From DDPM to VP-SDE: The Continuous Limit¶

This "identity check" is one of the most satisfying derivations in diffusion theory. We'll start from the DDPM forward discrete step, take the small-step limit, and recover the VP-SDE:

\[ dx(t) = -\frac{1}{2}\beta(t) x(t)\,dt + \sqrt{\beta(t)}\,dw(t) \]

We'll derive this by matching conditional mean and conditional variance of increments—the cleanest way to pass from discrete Markov chains to continuous SDEs.

Overview¶

This derivation shows that DDPM is not an arbitrary discrete algorithm—it's a discretization of a continuous stochastic process. Understanding this connection:

Unifies DDPM with the SDE framework
Explains the variance-preserving structure
Justifies the \(\sqrt{1-\beta_k}\) coefficient
Enables continuous-time analysis and samplers

Notation¶

Time Discretization¶

Symbol	Meaning
\(k = 0, 1, \ldots, N\)	Discrete DDPM time index
\(t \in [0, T]\)	Continuous time
\(t_k = k\,\Delta t\)	Time grid (uniform steps)
\(\Delta t = T/N\)	Step size

DDPM Forward Step¶

The standard DDPM forward step is:

\[ x_{k+1} = \sqrt{\alpha_k}\,x_k + \sqrt{1-\alpha_k}\,\varepsilon_k, \quad \varepsilon_k \sim \mathcal{N}(0, I) \]

with \(\alpha_k = 1 - \beta_k\). Equivalently:

\[ x_{k+1} = \sqrt{1-\beta_k}\,x_k + \sqrt{\beta_k}\,\varepsilon_k \]

where:

\(\beta_k\) is the discrete "noise amount" at step \(k\)
In the continuous limit, we'll set \(\beta_k \propto \Delta t\)

Step 1: Continuous-Time Scaling¶

To obtain an SDE limit, the per-step noise must shrink as the step size shrinks. The standard scaling is:

\[ \boxed{\beta_k = \beta(t_k)\,\Delta t} \]
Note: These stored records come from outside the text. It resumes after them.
monoclinic intermetallic CuAl in C2/m, monoclinic, atomic site-swapping disorder, long-range order parameter 0.50, where 1 is ordered and 0 random by LDA on PBEsol geometries (remark: not fully relaxed) -> g(EF), electronic density of states per atom at the Fermi level 0.26 states/(eV atom), excess energy per atom over the defect-free crystal 0.133 eV per atom
cubic BAs, W_i center by G0W0@r2SCAN + r2SCAN relaxation energies (remark: a lower state may be missing; spin-orbit coupling matters here, and is left out; less sure for a partly filled d or f shell; a charge may not be stable; not converged with the cell's size; not checked against measurements) -> (2+/+) defect level above the top of the valence band 0.16 eV
pristine rutile TiO2(110), etch step CH2F2(g) → CH2F (on 1 O and 1 Ti) + F (on 1 Ti) (CH2F2 breaking its C-F bond), 1.15 nm² cell by r2SCAN+rVV10 (remark: not checked against measurements; sensitive to the slab's thickness) -> adsorption energy before reaction (negative if bound) -0.82 eV, energy change from the separated reactants to the product -2.02 eV
a-InGaZnO4 (6.9 OH/nm²), tetrakis(dimethylamido)hafnium adsorbed, 1.16 nm² cell by optB88-vdW//r2SCAN+rVV10 (remark: not checked against measurements; a lower, reacted state exists; one patch of a glass that a learned potential made; the slab has a lower form) -> adsorption energy for molecular (undissociated) adsorption, negative if favorable -2.82 eV
H–Sn pair (neutral atoms, isolated), lowest electronic state found, classical scattering by the repulsive part of the potential, by centre-of-mass energy by scalar-relativistic LDA (remark: not checked against measurements) -> diffusion cross-section Q⁽¹⁾ at E = 100 eV 1.14 Å², diffusion cross-section Q⁽¹⁾ at E = 300 eV 0.538 Å², diffusion cross-section Q⁽¹⁾ at E = 1000 eV 0.199 Å², diffusion cross-section Q⁽¹⁾ at E = 3000 eV 0.0640 Å²
V_O in amorphous In-Zn-O (In:Zn = 1:5 at. ratio), 150-atom sample no. 4 by DD-PBE0 (remark: a learned potential made the glass; not checked against measurements; corrected for the glass's own relaxation) -> +2/0 transition level depth below the conduction band edge, from the global-minimum site of each charge state -0.20 eV
cubic molybdenum silicide (Mo3Si) in Pm-3n, cubic, O_i diffusion, under 1 bar each of H2O and H2, as if the solution stayed dilute and no compound formed by r2SCAN + harmonic transition-state theory (remark: not checked against measurements) -> log₁₀ of the permeability Φ (atoms m⁻¹ s⁻¹) at 100 °C -30.4, log₁₀ of the permeability Φ (atoms m⁻¹ s⁻¹) at 400 °C -7.7, log₁₀ of the permeability Φ (atoms m⁻¹ s⁻¹) at 800 °C 2.9
gas-phase dissociation CF3C≡CH → CF3 + C2H, parent molecule: 3,3,3-trifluoropropyne by PBE0-D3(BJ)//ωB97X-D3(BJ) (remark: not checked against measurements) -> energy required to break the bond at T = 0 K 5.30 eV
PtAl in P213, free-standing 0.98 nm thick (100) film, 8 atomic layers, both faces Al/Pt-terminated and cut 0.92 Å above the next Al/Pt layer, 300 K, current along the more conductive in-plane <100> axis by PBEsol on rescaled r2SCAN geometries (remark: not checked against measurements) -> ballistic conductance per unit width 5.36 G₀/nm, specific ballistic conductance Gb/A 0.426 ×10¹⁵ S/m², ratio of ballistic conductance per cross-sectional area to that of the bulk 2.04, conductivity relative to bulk at the same constant relaxation time 1.87
elementary step C2H5* + * → CH3CH* + H* on Pt(111) by RPBE//rev-vdW-DF2 -> barrier height from the adsorbed reactant to the transition state 0.87 eV
*CH2N → *HCN + *H on the Al/Rh-terminated RhAl(110) facet by harmonic transition-state theory on r2SCAN+rVV10//rev-vdW-DF2 (remark: the same calculation in rev-vdW-DF2 missed its lab check on barriers) -> decadic logarithm of the forward rate coefficient in s⁻¹ at 200 °C 2.9, decadic logarithm of the forward rate coefficient in s⁻¹ at 300 °C 4.7, decadic logarithm of the forward rate coefficient in s⁻¹ at 400 °C 6.0, log10(k_rev/s⁻¹) at 300 °C, per site at unit coverages 3.9
reaction MoH2(EtCp)2(g) + 4 CH3CH(CH3)OH(g) → Mo(s) + 4 CH3C(CH3)O(g) + 7 C2H4(g) by ωB97M-V with measured sublimation enthalpies (remark: this method missed its lab check) -> reaction enthalpy ΔH at T = 298 K 4.32 eV
free-standing (011) slab of polar orthorhombic (Pca21) HfO2 with 8 cation layers, polar axis c, with 1 × (O added as a peroxide) on each face per 37 Å² cell by LDA on r2SCAN+rVV10 geometries (remark: not checked against measurements; includes the effect of the field from its faces' net charge; it may have no barrier to the lower form; only metastable) -> surface excess energy per unit area relative to the parent crystal and gaseous O2 at 0 K, averaged over both sides 1.844 J/m2, E − E_ref (ref.: bulk monoclinic P21/c with isolated O2 at 0 K) 583.0 meV per cation
three-step thermal Rh ALD (Rh(C2H4)2(acac) → O2 → H2) on Rh(211), doses: 10 Pa for 2 s then 100 Pa for 10 s then 100 Pa for 10 s, with 5 s purges, acac: acetylacetonate by a mean-field microkinetic model on rev-vdW-DF2 (worse than guessing on published processes) (remark: this model missed its lab check; every site acts as a step edge in the model; the model has no sink for the precursor's carbon, so any that stays limits growth; saturation is unsure, as dense layers rebuild the surface; self-limited growth) -> net GPC (Rh, 100 °C) 0.94 atoms/nm², net GPC (Rh, 200 °C) 2.0 atoms/nm², net GPC (Rh, 300 °C) 2.1 atoms/nm², net GPC (Rh, 400 °C) 2.2 atoms/nm²
reaction Al(CH3)(Cp)* → Al(CH3)* + (Cp)* on Al/Sc-terminated Al3Sc(111) by harmonic transition-state theory on rev-vdW-DF2 (remark: this method missed its lab check on barriers) -> decadic logarithm of the forward rate coefficient in s⁻¹ at 200 °C 11.1, decadic logarithm of the forward rate coefficient in s⁻¹ at 300 °C 11.5, decadic logarithm of the forward rate coefficient in s⁻¹ at 400 °C 11.7, log10(k_rev/s⁻¹) at 300 °C, per site at unit coverages 3.3
amorphous oxide with a metal composition of In:Ga:Zn = 2:1:2, Zn atom (bonded to 4 O; 3.70 Å from the defect) at an O vacancy holding one H (charge +1; as H on metal; the missing O was bonded to 3 In and 1 Ga; nearest metals Ga at 1.8 Å, In at 2.4 Å, In at 2.5 Å, In at 2.5 Å and Ga at 3.6 Å) by LAK on r2SCAN geometries (remark: such values missed their lab check; a learned potential made the glass) -> ⁶⁷Zn quadrupole coupling constant (C_Q) -25.6 MHz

Calculated properties

1. GaIn2P2As (Cm, No. 8), neutral phosphorus vacancy (V_P) (site 1 of 4), simulation box of 36 atoms: RS-DDH (remark: doubtful) computed largest eigenvalue gap in the neighborhood of the Fermi level 0.460 eV, cell spin magnetic moment 1 μ_B
2. trigonal Rb2GeF6: PBEsol elastic tensor component C44 9.75 GPa, VRH Poisson's ratio 0.296, longitudinal wave speed cL in a polycrystal 3.224 km s⁻¹, shear sound speed (polycrystalline) 1.736 km s⁻¹, ΘD (elastic) 230.7 K
3. Al6GaN7 (Imm2, No. 44), silicon substituting for aluminum (Si_Al) (site 3 of 3), x_Si = 16.7%: r2SCAN lattice parameter a 3.092 Å, lattice parameter b 21.55 Å, unit-cell parameter c 4.368 Å, ⟨d⟩ from the doped site to its 4 NNs 1.796 Å, change in average atomic volume -1.498 %
4. In2Zn2O5 (R3m, No. 160): HSE06 computed band-gap energy 2.47 eV; vs measured: In2Zn2O5 (phase not stated): band gap = 2.9 eV (3.6e+20 carriers per cm³)
5. ordered Cs0.5Rb1.5Te0.5S0.5Se2 (Cm, No. 8): r2SCAN formation enthalpy -0.97 eV atom⁻¹
6. CoFCl (P21/m, No. 11), 2D sheet, 1L: mTASK ionization potential (IP) 6.39 eV
7. Sn2TeSe6, neutral Te-on-Sn antisite in a sheet, 27-atom cell: HISS (remark: doubtful: the step to a band edge, which was taken from another method's bands, may not hold here) computed largest eigenvalue gap in the neighborhood of the Fermi level 1.330 eV, computed E_LUMO − E_HOMO 1.330 eV
8. MnTaGe (P-62m, No. 189), (10-10) surface, 5.6 Å thick film: PBEsol average DOS within approximately ±0.2 eV of the Fermi level 0.780 states/eV per atom, spin polarization around the Fermi energy -3.24 %, largest atomic spin magnetic moment 2.461 μ_B
9. SnHgCa2 (Fm-3m, No. 225), (110) surface, 8.0 Å thick film: rev-vdW-DF2 (remark: doubtful: it includes the strain energy of another functional's geometry) specific surface energy 0.74 J/m²
10. WTi2SeTe5 (Cm, No. 8): optB88-vdW average DOS within approximately ±0.4 eV of the Fermi level 0.745 states/eV per atom
11. InMgCa (Pnma, No. 62), (001) surface, 8.7 Å thick film: SCAN+rVV10 (remark: doubtful: it includes the strain energy of another functional's geometry) specific surface energy 0.92 J/m²
12. BaO6Cl2 (Fdd2), (010) surface, 10.0 Å film: HSE06 computed band-gap energy 7.11 eV
13. TaNa2CsSeS3 (Cm, No. 8): HSE06 computed band-gap energy 3.32 eV
14. stannite CoCu2GeS4, gallium substituting for germanium (Ga_Ge), substitution level 1/4: PBEsol+DMFT (remark: not the ground state) long-time d-shell moment in the paramagnet (maximum over sites) 2.807 μ_B, largest unscreened (instantaneous) d-shell local moment 2.869 μ_B
15. tetragonal YNbO4 (I41/a), (001) surface, 13.6 Å film: MACE-MPA-0 (machine-learned potential) specific surface energy 0.73 J/m²
16. Ga4InNAs4 (Cm, No. 8), neutral gallium vacancy (V_Ga) (site 3 of 4), simulation box of 30 atoms: PBEsol (remark: doubtful: the moment doesn't fit the electron count, so bands are partly filled on this k-mesh) cell spin magnetic moment 0.504 μ_B, largest atomic spin magnetic moment 0.066 μ_B
17. Pb2O3 (Pnma, No. 62), (001) surface, 11.7 Å thick film: HISS (remark: doubtful: the cells may differ in a second way, such as a distortion that only some of them made, so their differences needn't come from the stated change) computed min. direct gap 2.580 eV
18. LaUAs2 (P4/mmm), (110) surface, 5.9 Å film: PBEsol+SOC work function φ 3.37 eV
19. Ti4BN2 (Cmcm), C substituting for N, 1 in 12: r2SCAN average DOS within approximately ±0.4 eV of the Fermi level 0.448 states/eV per atom
20. RuNiBaGe2 (I-4m2, No. 119), neutral ruthenium antisite on the nickel site (Ru_Ni), 25-site supercell, all Δμ = 0 relative to the elemental phases: HSE06 (remark: doubtful: it includes the strain energy of another functional's geometry) ΔEf 0.14 eV
21. Ga2Te2Se (Cc, No. 9): PBEsol electron band mass 0.24 mₑ
22. Al2PAs (R-3m): SCAN+rVV10 average DOS within approximately ±0.2 eV of the Fermi level 0.282 states/eV per atom
23. Ni2Pt2FeMn (P1, No. 1), gold substituting for nickel (Au_Ni), substitution level 1/8: PBEsol lattice parameter a 2.679 Å, lattice parameter b 4.478 Å, unit-cell parameter c 6.384 Å, ⟨d⟩ from the doped site to its 12 NNs 2.696 Å, change in average atomic volume 2.873 %
24. VNiGe (P21/m), (010) surface, 12.1 Å film: HSE06 average DOS within approximately ±0.2 eV of the Fermi level 0.495 states/eV per atom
DFT results

Within GFN1-xTB (tight binding), cubic TiS2 in Fd-3m (+6.75% shear strain between [110] and [001]) is found to have a lowest optical phonon at the zone centre (negative if imaginary) of -39.06 cm⁻¹. Within r²SCAN, EuGe2Ir2 in Fmmm is found to have a theoretical band gap of 0.00 eV. Within TASK, HfO6Zr2 in P-31m is found to have a hole mass (harmonic mean over directions) of 1.164 m_e. Mg2O4Pd in Cmmm was studied in PBEsol, where its volume equals 10.9 Å³/atom. Within PBEsol, C2Sr in C2/m (remark: without LO-TO splitting) is found to have a top optical phonon of 1878 cm-1. Experimentally, C2Sr (I4/mmm) has a highest zone-centre phonon of 1850 cm⁻¹ (powder). Br4LiNaSr in Cm was studied in PBEsol, where its mean electronic relative permittivity equals 2.965 and its long-wavelength refractive index (mean over directions) equals 1.722. AlNbZr in I4/mmm was studied in r²SCAN, where its volume equals 19.5 Å³/atom. MgZn4 in I4/m (on the lattice of MgAl4) was studied in r2SCAN+D4, where its density of states within about 0.2 eV of the Fermi level equals 0.335 states/eV per atom. SrAl2C2 in P-3m1 (+1% biaxial strain in the (0001) plane) was studied in PBEsol, where its lowest optical phonon at the zone centre (negative if imaginary) equals 143.8 cm⁻¹, its mean lattice thermal conductivity at 300 K equals 18.04 W/(m K), its lattice thermal conductivity across the c axis at 300 K equals 20.81 W/(m K), its lattice thermal conductivity along the c axis at 300 K equals 12.51 W/(m K) and its mean lattice thermal conductivity at 300 K with a single isotope of each element equals 18.19 W/(m K). Within PBEsol+D4, Al2As3In2P in P-4m2 (-1% biaxial strain in the (110) plane) is found to have a volume of 24.0 Å³/atom. Within MS2, Al2AuPt in Fm-3m (remark: doubtful: it includes the strain energy of another functional's geometry) is found to have an energy of formation of -0.63 eV/atom. Within r²SCAN, Al4CO4 in Cmc21 (+1% biaxial strain in the (001) plane, other dimensions held) is found to have a lowest optical phonon at the zone centre (negative if imaginary) of 160.8 cm⁻¹, a mean electronic relative permittivity of 3.154 and a long-wavelength refractive index (mean over directions) of 1.776. As measured, unstrained Al4CO4 (orthorhombic) has a refractive index of 1.985 (at 589 nm, least principal value). HfSiW in Ima2 was studied in PBEsol, where its longitudinal speed of sound in a polycrystal equals 5.170 km/s, its transverse speed of sound in a polycrystal equals 2.901 km/s and its elastic Debye temperature equals 381.5 K. Within PBEsol, AgAuPd2Sn in P3m1 (on the lattice of Pd2AuInSn) is found to have a theoretical band gap of 0.00 eV. Within PBEsol, AuCoNi in I4mm is found to have a lowest optical phonon at the zone centre (negative if imaginary) of 113.7 cm⁻¹. LuNa2S3ScSe in Pm was studied in PBEsol+SOC, where its theoretical smallest direct gap equals 1.534 eV. Within HSE06+D3(BJ), TeOBr2 in Pca21 (remark: doubtful: it relaxed to a cell whose proportions differ from the given one's by over 8%) is found to have a volume of 24.8 Å³/atom. B4Ni in R-3m (-2% biaxial strain in the (0001) plane) was studied in MACE-MPA-0 (machine-learned potential), where its volume equals 7.2 Å³/atom. Within HSE06, CoI6Pb2 in C2/m is found to have a theoretical band gap of 2.29 eV. Within MS2, MgNZr3 in Pm-3m is found to have a density of states within about 0.2 eV of the Fermi level of 0.456 states/eV per atom. Within GAM, MoSe12W3 in R-3 is found to have an energy of formation of 0.27 eV/atom. Within SevenNet-l3i5 (machine-learned potential), CaInLiZr in F-43m is found to have an energy of formation of -0.08 eV/atom. Within PET-OMat-S (machine-learned potential), Ge5SSe2Te2 in R3m (remark: without LO-TO splitting) is found to have a top optical phonon of 237 cm-1. InGa2AlSb4 in P-42m was studied in r²SCAN, where its hole mass (harmonic mean over directions) equals 0.090 m_e. Within HSE06, Cu2CdSiS2Te2 in C2 is found to have a volume of 23.5 Å³/atom. SiGeCl4 in Pmn21 was studied in PET-OMat-S+D3(BJ) (machine-learned potential), where its lowest optical phonon at the zone centre (negative if imaginary) equals 14.41 cm⁻¹. ZnTiO3 in Pnma (on the lattice of ZnZrO3) was studied in PBEsol (remark: without LO-TO splitting), where its top optical phonon equals 678 cm-1. Within PBEsol, Lu3MgN in Pm-3m is found to have a Poisson's ratio (Hill average) of 0.246, a longitudinal speed of sound in a polycrystal of 4.084 km/s, a transverse speed of sound in a polycrystal of 2.369 km/s and an elastic Debye temperature of 285.9 K. Within PBEsol+DMFT, Li3O4Rh in Cmmm (-2% biaxial strain in the (010) plane) is found to have a largest lasting moment of a d shell in the paramagnet of 0.983 μB and a largest instantaneous moment of a d shell of 1.649 μB. GaAlB2N4 in Pm was studied in GW (G₀W₀@r2SCAN), where its theoretical smallest direct gap equals 5.763 eV. MoNbSi4 in C2/m (at 6 GPa) was studied in SevenNet-l3i5 (machine-learned potential), where its volume equals 13.9 Å³/atom. rock salt CdSe (-2.4% biaxial strain in the (110) plane) was studied in PBEsol, where its volume equals 21.7 Å³/atom. As measured, unstrained CdSe (P63mc) has a volume of 28.05 Å³/atom (diffraction).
Calculations on Mg4ZnSSe4 (space group R3m) with MACE-MPA-0 (machine-learned potential) yield an E_form of -1.2 eV atom⁻¹.
With DFT (PBEsol), we obtain for BaMgAsBr (space group P4/nmm) a bulk modulus B_0 of 34 GPa.
With DFT (PBEsol), we obtain for Lu2TaBiO8 (space group C2) (remark: without LO-TO splitting) a maximum zone-center phonon frequency (no LO-TO splitting) of 772 1/cm.
Calculations on Pb4GeSe3Te2 (space group R3m) with HSE06 hybrid DFT (remark: doubtful: the cells may differ in a second way, such as a distortion that only some of them made, so their differences needn't come from the stated change) yield a theoretical lowest direct bandgap of 0.605 eV.
As measured, LaCuGa3 (I4mm) has a volume of 19.17 Å³/atom (293 K, diffraction). Calculations on LaCuGa3 (space group Fmm2) with r2SCAN meta-GGA yield a V/N of 19 Å3/atom.
Calculations on TaNb2Hg6In3 (space group Cmmm) with r2SCAN meta-GGA yield a V/N of 23 Å3/atom.
With r2SCAN meta-GGA, we obtain for LaRu2Zn3 (space group P6/mmm) a V/N of 17 Å3/atom.
Calculations on ZrMoAl6 (space group P4/mmm) with RPA@PBEsol (remark: doubtful: it includes the strain energy of another functional's geometry) yield an E_form of -0.4 eV atom⁻¹.
Calculations on Ti3WCN (space group Imm2) with DFT (PBEsol) yield a V/N of 13 Å3/atom.
Measurements on ZrN (Fm-3m) find a volume of 11.99 Å³/atom (diffraction). Calculations on ZrN (space group P-62m) with DFT (PBEsol) yield a V/N of 13 Å3/atom.
Calculations on RbLiCdF6 (space group P312) with WC yield an E_form of -2.0 eV atom⁻¹.
Measurements on AgAlS2 (P3m1) find a volume of 18.14 Å³/atom (diffraction). With PBEsol+D3, we obtain for AgAlS2 (space group R-3m) a V/N of 19 Å3/atom.
As measured, unstrained SrHfO3 (cubic perovskite, Pm-3m) has a band gap of 6.1 eV. With GW (G0W0@HSE06), we obtain for SrHfO3 (space group Cmcm) (on the lattice of SrPtO3) a theoretical E_gap of 5.0 eV.
With HSEsol, we obtain for TaTi3Si2Ge2 (space group Pmmm) a theoretical E_gap of 0.0 eV.
With BEEF-vdW, we obtain for YGa2Ge2 (space group I4/mmm) a DOS near E_F (about ±0.2 eV) of 0.356 states/eV per atom.
Calculations on Cd4HgSeTe4 (space group I-4) with r²SCAN+rVV10 (remark: doubtful: it includes the strain energy of another functional's geometry) yield an E_form of -0.5 eV atom⁻¹.
With PET-OMat-S (machine-learned potential), we obtain for B4PAs2Sb (space group Pmm2) (remark: without LO-TO splitting) a maximum zone-center phonon frequency (no LO-TO splitting) of 709 1/cm.
Calculations on gamma-Si3N4 (sheared by +3.6% between the [001] and [110] axes) with r2SCAN meta-GGA yield an elastic strain energy of 11.99 meV per atom and a shear stress component of 12.93 GPa.
Calculations on CsPbInCl6 (space group P312) (uniaxial strain ε = -2.4% along [11-20]) with AM05 yield a theoretical E_gap of 3.4 eV.
With r2SCAN meta-GGA, we obtain for AlIn3N2PAs (space group P1) an average bond length from Al to its 2 closest atoms of 1.893 Å.
Calculations on Ag3Cd2BiO6 (space group C2/m) (under biaxial strain of -3% in the (010) plane) with MACE-MPA-0 (machine-learned potential) yield a softest optical mode frequency at q = 0 (negative if unstable) of 28.30 1/cm.
With r2SCAN meta-GGA, we obtain for Ti4Ta4SiGe3 (space group Amm2) (under biaxial strain of -1.2% in the (100) plane) a theoretical E_gap of 0.0 eV.
When PbTe (Fm-3m) is measured, the highest zone-centre phonon is 31.46 cm⁻¹ (rocksalt, 296 K, inelastic neutron scattering). With DFT-LDA, we obtain for rock-salt PbTe (space group Fm-3m) (remark: without LO-TO splitting) a maximum zone-center phonon frequency (no LO-TO splitting) of 53 1/cm.
With DFT-LDA, we obtain for KO8 (space group I4mm) a V/N of 14 Å3/atom.
With DFT (PBEsol), we obtain for CsBi2F7 (space group Cmmm) (pressure: 2.5 GPa) a V/N of 19 Å3/atom.
Calculations on HfFe2Pd9 (space group P-3m1) with optPBE-vdW (remark: not the ground state) yield a V/N of 15 Å3/atom.
With DFT (PBEsol), we obtain for Ba4GeP (space group P4/mmm) (sheared by +3.6% between the [110] and [001] axes) (remark: without LO-TO splitting) a maximum zone-center phonon frequency (no LO-TO splitting) of 191 1/cm.
Calculations on Hg4Cu (space group I4/mmm) with optB88-vdW (remark: doubtful: it relaxed to a cell whose proportions differ from the given one's by over 8%) yield a DOS near E_F (about ±0.2 eV) of 0.286 states/eV per atom.
Calculations on Ta3NbCo4Ge4 (space group P-43m) (uniaxial strain ε = +0.5% along [110]) with DFT (PBEsol) (remark: without LO-TO splitting) yield a maximum zone-center phonon frequency (no LO-TO splitting) of 318 1/cm.
With DFT (PBEsol), we obtain for TlHIBr (space group Ima2) an ε_∞ (isotropic average) of 5.338 and a mean long-wavelength refractive index of 2.311.
Calculations on KCaBN2 (space group I-4m2) with DFT-LDA yield an E_form of -0.9 eV atom⁻¹.
With HSE06 hybrid DFT, we obtain for MoZnInF6 (space group P312) a maximum site-projected spin moment of 2.008 μ_B.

{"compound": "cubic barium zirconate", "system": "+2% biaxial strain in (110), no Poisson relaxation", "method": "DFT (PBEsol)", "energy relative to the unstrained cell [meV/atom]": 12.89, "mean in-plane stress, positive in tension [GPa]": 7.018}
{"compound": "antifluorite rubidium selenide", "system": "+0.8% biaxial strain parallel to (110)", "method": "PET-MAD-S 1.6 (machine-learned potential)", "energy relative to the unstrained cell [meV/atom]": 0.470, "mean in-plane stress, positive in tension [GPa]": 0.205}
{"compound": "ZnHgCd2S4", "space_group": "P3m1, no. 156", "system": "-1.6% biaxial strain parallel to (0001)", "method": "Stillinger-Weber (force field)", "energy relative to the unstrained cell [meV/atom]": 5.420, "mean in-plane stress, positive in tension [GPa]": -2.341}
{"compound": "GaBNP", "space_group": "P-6m2, no. 187", "system": "+2.4% biaxial strain parallel to (0001)", "method": "CHGNet 0.3.0+D3(BJ) (machine-learned potential)", "energy relative to the unstrained cell [meV/atom]": 20.31, "mean in-plane stress, positive in tension [GPa]": 8.598}
{"compound": "ordered W0.25Mo0.75N", "space_group": "C2/m, no. 12", "system": "+0.75% biaxial strain parallel to (001)", "method": "PET-OMAD-S (machine-learned potential)", "energy relative to the unstrained cell [meV/atom]": 2.424, "mean in-plane stress, positive in tension [GPa]": 5.156}
{"compound": "3R-gallium selenide", "system": "+3% biaxial strain parallel to (0001)", "method": "vdW-DF-cx", "energy relative to the unstrained cell [meV/atom]": 13.32, "mean in-plane stress, positive in tension [GPa]": 2.657}
{"compound": "ordered Mg0.5Cd0.5F2", "space_group": "Cmmm, no. 65", "system": "-3% biaxial strain parallel to (010)", "method": "DFT (PBE)", "energy relative to the unstrained cell [meV/atom]": 20.55, "mean in-plane stress, positive in tension [GPa]": -8.035}
{"compound": "AlGaIn2O6", "space_group": "P-6m2, no. 187", "system": "applied [0001]–[11-20] shear of +1.5%", "method": "PW91", "energy relative to the unstrained cell [meV/atom]": 0.789, "shear stress [GPa]": 1.421}
{"compound": "monoclinic tungsten trioxide", "space_group": "P2_1/c, no. 14", "system": "+2.4% biaxial strain parallel to (100)", "method": "DFT (PBEsol)", "remark": "doubtful", "energy relative to the unstrained cell [meV/atom]": 4.940, "mean in-plane stress, positive in tension [GPa]": 3.586}
{"compound": "Fe2BaPAs", "space_group": "I4mm, no. 107", "system": "uniaxial [110] strain of +2.4%", "method": "PET-OMat-S (machine-learned potential)", "energy relative to the unstrained cell [meV/atom]": 4.575, "uniaxial stress, positive in tension [GPa]": 3.124}
{"compound": "ZrGeTe4", "space_group": "Cmc21", "system": "-3.6% uniaxial strain along [001], other dimensions held", "method": "PBE+D3(BJ)", "energy relative to the unstrained cell [meV/atom]": 10.76, "uniaxial stress, positive in tension [GPa]": -3.470}
{"compound": "Al4Ga2PAs5", "space_group": "P3m1, no. 156", "system": "applied [0001]–[1-100] shear of +3.6%", "method": "DFT (PBEsol)", "energy relative to the unstrained cell [meV/atom]": 2.966, "shear stress [GPa]": 1.175}
{"compound": "hcp Re", "space_group": "P63/mmc", "system": "+2% biaxial strain in the (11-20) plane", "method": "EAM (force field)", "energy relative to the unstrained cell [meV/atom]": 23.87, "mean in-plane stress, positive in tension [GPa]": 12.96}
{"compound": "SnGe4Si", "space_group": "Imm2, no. 44", "system": "+2% biaxial strain parallel to (001)", "method": "SevenNet-l3i5 (machine-learned potential)", "energy relative to the unstrained cell [meV/atom]": 5.511, "mean in-plane stress, positive in tension [GPa]": 1.741}
{"compound": "AlGa2P3", "space_group": "P3m1, no. 156", "system": "uniaxial [0001] strain of +2%", "method": "DFT (PBEsol)", "energy relative to the unstrained cell [meV/atom]": 3.747, "uniaxial stress, positive in tension [GPa]": 3.053}
{"compound": "Al3Cu4", "space_group": "C2/m, no. 12", "system": "-2% biaxial strain parallel to (001)", "method": "EAM (force field)", "energy relative to the unstrained cell [meV/atom]": 5.073, "mean in-plane stress, positive in tension [GPa]": -3.296}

where \(\beta(t)\) is a smooth nonnegative function called the noise rate per unit time.

Intuition: As we take finer time steps (\(\Delta t \to 0\)), the noise added per step must also shrink proportionally.

Substituting into the DDPM step:

\[ x_{k+1} = \sqrt{1 - \beta(t_k)\,\Delta t}\,x_k + \sqrt{\beta(t_k)\,\Delta t}\,\varepsilon_k \]

Step 2: Write the Increment¶

Define the increment:

\[ \Delta x_k := x_{k+1} - x_k \]

Substituting:

\[ \Delta x_k = \left(\sqrt{1 - \beta(t_k)\,\Delta t} - 1\right) x_k + \sqrt{\beta(t_k)\,\Delta t}\,\varepsilon_k \]

Now we'll Taylor-expand the square root term.

Step 3: Taylor Expand the Square Root¶

For small \(u\), the Taylor expansion of \(\sqrt{1-u}\) is:

\[ \sqrt{1-u} = 1 - \frac{1}{2}u - \frac{1}{8}u^2 + O(u^3) \]

With \(u = \beta(t_k)\,\Delta t\):

\[ \sqrt{1 - \beta(t_k)\,\Delta t} - 1 = -\frac{1}{2}\beta(t_k)\,\Delta t + O(\Delta t^2) \]

Substituting back:

\[ \Delta x_k = \left(-\frac{1}{2}\beta(t_k)\,\Delta t + O(\Delta t^2)\right) x_k + \sqrt{\beta(t_k)\,\Delta t}\,\varepsilon_k \]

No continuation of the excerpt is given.